◆ WHAT NEEDS TO BE DONE
All of the data is to be set down again without any alteration.

◆ GIVEN MATERIAL
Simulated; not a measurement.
{"formula": "Y2Pd2In", "space_group": "P4/mbm", "property": "surface energy and work function", "of": {"face": "(1 1 0)", "termination": "half a plane of In, with Y at 0.82 Å beneath it as cut"}, "method": {"name": "r²SCAN on a slab", "program": "dft", "known_error": "In our r²SCAN tests, work functions were 0.2 eV too low on average and up to 0.7 (37 faces of 16 crystals), and five elements' mean surface energies within 21% of measurement; compounds' are untested."}, "notes": ["The surface stress is rough: in our test on one face of a metal, it went from 0.8 to 1.9 N/m with the mesh and the thickness.", "The cut leaves half of one plane on each side, and a face that ends in a whole plane can have very different values.", "The cut breaks 19.8 Y–In (3.40 Å), 9.9 Pd–In (3.04 Å) and 9.9 Y–Pd (2.84 Å) bonds per nm², for the two new faces together.", "The slab is bare and stoichiometric. A learned potential (PET-OMat) chose its cut and starting positions, from which r²SCAN relaxed it. A reconstruction may have been missed, and no other thickness was tried."], "caution": "The crystal's structure or ground state is in some doubt; see the notes after the results.", "structure": {"cell": {"a": 7.709, "c": 3.701}, "sites": [["Y", "4g", 0.1746, 0.6746, 0], ["Pd", "4h", 0.3726, 0.8726, 0.5], ["In", "2b", 0, 0, 0.5]], "relaxed_in": "r²SCAN", "starting_structure": "a calculated one from the Materials Project", "slab": {"atoms": 30, "thickness_A": 16.4, "surface_cell": {"a": 3.7, "b": 10.9, "gamma": 90.0}}}, "values": {"surface_energy_J_per_m2": 1.37, "work_function_eV": 3.84, "tensile_surface_stress_averaged_over_directions_N_per_m": 1.0, "outer_atoms_move_out_from_slab_middle_A": {"In": -0.17}}, "ground_state": {"method": "r²SCAN", "program": "dft", "energy_above_hull_meV_per_atom": 0, "magnetic_order": "none"}, "notes_on_the_results": {"notes": ["Another cut of this face gives 1.31 J/m², as the mean of its two sides.", "Another cut of this face gives 1.34 J/m², as the mean of its two sides.", "The remaining notes are on the crystal's structure and ground state.", "Learned potentials relaxed some other structures of this formula and put them higher, and DFT didn't calculate them, so one may still be lower."]}, "run_times": {"this_property": ["The learned potential PET-OMat, first guess at the structure, which DFT may not use (10 atoms): 8 s on 4 vCPUs (AMD EPYC).", "The learned potential PET-OMat, screening and relaxations of candidate slabs, 3 runs (at most 112 atoms): from 36 s (1 face) to 4.3 min (10 faces) on 16 vCPUs (AMD EPYC), summing to 5.8 min.", "r²SCAN relaxation in a fixed cell, 6 runs (cell with vacuum): from 45 s (20 atoms, 50 k-points, 4 steps) to 3.6 min (60 atoms, 20 k-points, 5 steps) on 16 vCPUs, summing to 9.2 min.", "r²SCAN single point, 11 runs: from 16 s (10 atoms, 1,080 k-points) to 3.9 min (60 atoms, 45 k-points, cell with vacuum) on 16 vCPUs (AMD EPYC), summing to 11 min.", "Together these used 7.1 vCPU-hours.", "These runs were for 6 cuts of its faces together."]}}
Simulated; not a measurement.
{"formula": "CrRhPdPt", "space_group": "P4mm", "property": "magnetic ground state among collinear orders", "method": {"name": "r²SCAN", "program": "dft", "known_error": "On metals of V to Ni other than oxides and halides in our tests, it told rightly whether a magnet has a net moment or is an antiferromagnet in 82 of 96, made strong magnets' net moments 14% too large on average, and gave moments to 13 of 22 that have no magnetic order. Its competing phases and elements may have used any of our builds. Put on one zero, their energies agreed within 0.13 meV per atom in nine of ten, but about one magnetic run in fifty ended in another state."}, "notes": ["The moments are spins alone, and a site's is that within a sphere whose radius is about 0.4 of its atom's shortest bond.", "The values with spin–orbit coupling rest on a further run, with no atom moved and the spins started along c. All the others leave it out.", "r²SCAN puts the magnetic metals Cr, Fe and Co too low in energy beside many of their compounds, so one that has been made can seem unstable, most of all where that element is among its competing phases.", "Plain r²SCAN's moments in the antiferromagnetic metals that we tested were about right where the measured ones are large, but 1 to 2 μB too high where those are about 2 μB or less. Plain r²SCAN also gives moments, small or large, to many metals that have no magnetic order."], "caution": "Some of these results are doubtful; see the notes after them.", "values": {"magnetic_order": "antiferromagnetic", "kind_of_order_is_decided_in_this_method": true, "net_moment_μB_per_formula_unit": 0.0, "site_moments_μB": {"Cr": [2.68, -2.68]}, "with_spin_orbit": {"sizes_of_spin_moments_μB": {"Cr": 2.67}}, "without_it_on_the_same_k_points": {"sizes_of_spin_moments_μB": {"Cr": 2.68}}, "list_of_orders": [{"order": "the ground state's order (spins opposed in all of the Cr–Cr pairs at 2.76 Å and all at 7.56 Å)", "energy_meV_per_magnetic_atom": -255}, {"order": "spins opposed in all of the Cr–Cr pairs at 2.76 Å and half at 7.56 Å", "energy_meV_per_magnetic_atom": -253}, {"order": "spins opposed in all of the Cr–Cr pairs at 2.76 Å and none at 7.56 Å", "energy_meV_per_magnetic_atom": -233}, {"order": "spins opposed in 3/4 of the Cr–Cr pairs at 2.76 Å and none at 7.56 Å", "energy_meV_per_magnetic_atom": -171}, {"order": "parallel spins", "energy_meV_per_magnetic_atom": 0}]}, "structure": {"cell": {"a": 2.713, "c": 7.738}, "sites": [["Cr", "1a", 0, 0, 0], ["Rh", "1b", 0.5, 0.5, 0.2292], ["Pd", "1a", 0, 0, 0.4894], ["Pt", "1b", 0.5, 0.5, 0.76]], "relaxed_in": "r²SCAN", "starting_structure": "a calculated one from the Alexandria database"}, "ground_state": {"method": "r²SCAN", "program": "dft", "energy_above_hull_meV_per_atom": 22}, "notes_on_the_results": {"notes": ["By their coarse meshes of k-points, the list's energies can be several meV off.", "Spins are opposed in all of the Cr–Cr pairs at 2.71 Å and in none at 3.84 Å. The spins form alternating (111) layers, 1.9 Å apart.", "This is the lowest state found from 12 collinear starts. The list's distances and energies, per Cr, are from rougher runs with fewer k-points, on the structure relaxed from parallel spins. With the two compared states relaxed and with the full k-points, this state lies 291 meV per Cr below parallel spins. The list leaves out further states, from −141 up."]}}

◆ TASK RESPONSE
Simulated; not a measurement.
{"formula": "Y2Pd2In", "space_group": "P4/mbm", "property": "surface energy and work function", "of": {"face": "(1 1 0)", "termination": "half a plane of In, with Y at 0.82 Å beneath it as cut"}, "method": {"name": "r²SCAN on a slab", "program": "dft", "known_error": "In our r²SCAN tests, work functions were 0.2 eV too low on average and up to 0.7 (37 faces of 16 crystals), and five elements' mean surface energies within 21% of measurement; compounds' are untested."}, "notes": ["The surface stress is rough: in our test on one face of a metal, it went from 0.8 to 1.9 N/m with the mesh and the thickness.", "The cut leaves half of one plane on each side, and a face that ends in a whole plane can have very different values.", "The cut breaks 19.8 Y–In (3.40 Å), 9.9 Pd–In (3.04 Å) and 9.9 Y–Pd (2.84 Å) bonds per nm², for the two new faces together.", "The slab is bare and stoichiometric. A learned potential (PET-OMat) chose its cut and starting positions, from which r²SCAN relaxed it. A reconstruction may have been missed, and no other thickness was tried."], "caution": "The crystal's structure or ground state is in some doubt; see the notes after the results.", "structure": {"cell": {"a": 7.709, "c": 3.701}, "sites": [["Y", "4g", 0.1746, 0.6746, 0], ["Pd", "4h", 0.3726, 0.8726, 0.5], ["In", "2b", 0, 0, 0.5]], "relaxed_in": "r²SCAN", "starting_structure": "a calculated one from the Materials Project", "slab": {"atoms": 30, "thickness_A": 16.4, "surface_cell": {"a": 3.7, "b": 10.9, "gamma": 90.0}}}, "values": {"surface_energy_J_per_m2": 1.37, "work_function_eV": 3.84, "tensile_surface_stress_averaged_over_directions_N_per_m": 1.0, "outer_atoms_move_out_from_slab_middle_A": {"In": -0.17}}, "ground_state": {"method": "r²SCAN", "program": "dft", "energy_above_hull_meV_per_atom": 0, "magnetic_order": "none"}, "notes_on_the_results": {"notes": ["Another cut of this face gives 1.31 J/m², as the mean of its two sides.", "Another cut of this face gives 1.34 J/m², as the mean of its two sides.", "The remaining notes are on the crystal's structure and ground state.", "Learned potentials relaxed some other structures of this formula and put them higher, and DFT didn't calculate them, so one may still be lower."]}, "run_times": {"this_property": ["The learned potential PET-OMat, first guess at the structure, which DFT may not use (10 atoms): 8 s on 4 vCPUs (AMD EPYC).", "The learned potential PET-OMat, screening and relaxations of candidate slabs, 3 runs (at most 112 atoms): from 36 s (1 face) to 4.3 min (10 faces) on 16 vCPUs (AMD EPYC), summing to 5.8 min.", "r²SCAN relaxation in a fixed cell, 6 runs (cell with vacuum): from 45 s (20 atoms, 50 k-points, 4 steps) to 3.6 min (60 atoms, 20 k-points, 5 steps) on 16 vCPUs, summing to 9.2 min.", "r²SCAN single point, 11 runs: from 16 s (10 atoms, 1,080 k-points) to 3.9 min (60 atoms, 45 k-points, cell with vacuum) on 16 vCPUs (AMD EPYC), summing to 11 min.", "Together these used 7.1 vCPU-hours.", "These runs were for 6 cuts of its faces together."]}}
Simulated; not a measurement.
{"formula": "CrRhPdPt", "space_group": "P4mm", "property": "magnetic ground state among collinear orders", "method": {"name": "r²SCAN", "program": "dft", "known_error": "On metals of V to Ni other than oxides and halides in our tests, it told rightly whether a magnet has a net moment or is an antiferromagnet in 82 of 96, made strong magnets' net moments 14% too large on average, and gave moments to 13 of 22 that have no magnetic order. Its competing phases and elements may have used any of our builds. Put on one zero, their energies agreed within 0.13 meV per atom in nine of ten, but about one magnetic run in fifty ended in another state."}, "notes": ["The moments are spins alone, and a site's is that within a sphere whose radius is about 0.4 of its atom's shortest bond.", "The values with spin–orbit coupling rest on a further run, with no atom moved and the spins started along c. All the others leave it out.", "r²SCAN puts the magnetic metals Cr, Fe and Co too low in energy beside many of their compounds, so one that has been made can seem unstable, most of all where that element is among its competing phases.", "Plain r²SCAN's moments in the antiferromagnetic metals that we tested were about right where the measured ones are large, but 1 to 2 μB too high where those are about 2 μB or less. Plain r²SCAN also gives moments, small or large, to many metals that have no magnetic order."], "caution": "Some of these results are doubtful; see the notes after them.", "values": {"magnetic_order": "antiferromagnetic", "kind_of_order_is_decided_in_this_method": true, "net_moment_μB_per_formula_unit": 0.0, "site_moments_μB": {"Cr": [2.68, -2.68]}, "with_spin_orbit": {"sizes_of_spin_moments_μB": {"Cr": 2.67}}, "without_it_on_the_same_k_points": {"sizes_of_spin_moments_μB": {"Cr": 2.68}}, "list_of_orders": [{"order": "the ground state's order (spins opposed in all of the Cr–Cr pairs at 2.76 Å and all at 7.56 Å)", "energy_meV_per_magnetic_atom": -255}, {"order": "spins opposed in all of the Cr–Cr pairs at 2.76 Å and half at 7.56 Å", "energy_meV_per_magnetic_atom": -253}, {"order": "spins opposed in all of the Cr–Cr pairs at 2.76 Å and none at 7.56 Å", "energy_meV_per_magnetic_atom": -233}, {"order": "spins opposed in 3/4 of the Cr–Cr pairs at 2.76 Å and none at 7.56 Å", "energy_meV_per_magnetic_atom": -171}, {"order": "parallel spins", "energy_meV_per_magnetic_atom": 0}]}, "structure": {"cell": {"a": 2.713, "c": 7.738}, "sites": [["Cr", "1a", 0, 0, 0], ["Rh", "1b", 0.5, 0.5, 0.2292], ["Pd", "1a", 0, 0, 0.4894], ["Pt", "1b", 0.5, 0.5, 0.76]], "relaxed_in": "r²SCAN", "starting_structure": "a calculated one from the Alexandria database"}, "ground_state": {"method": "r²SCAN", "program": "dft", "energy_above_hull_meV_per_atom": 22}, "notes_on_the_results": {"notes": ["By their coarse meshes of k-points, the list's energies can be several meV off.", "Spins are opposed in all of the Cr–Cr pairs at 2.71 Å and in none at 3.84 Å. The spins form alternating (111) layers, 1.9 Å apart.", "This is the lowest state found from 12 collinear starts. The list's distances and energies, per Cr, are from rougher runs with fewer k-points, on the structure relaxed from parallel spins. With the two compared states relaxed and with the full k-points, this state lies 291 meV per Cr below parallel spins. The list leaves out further states, from −141 up."]}}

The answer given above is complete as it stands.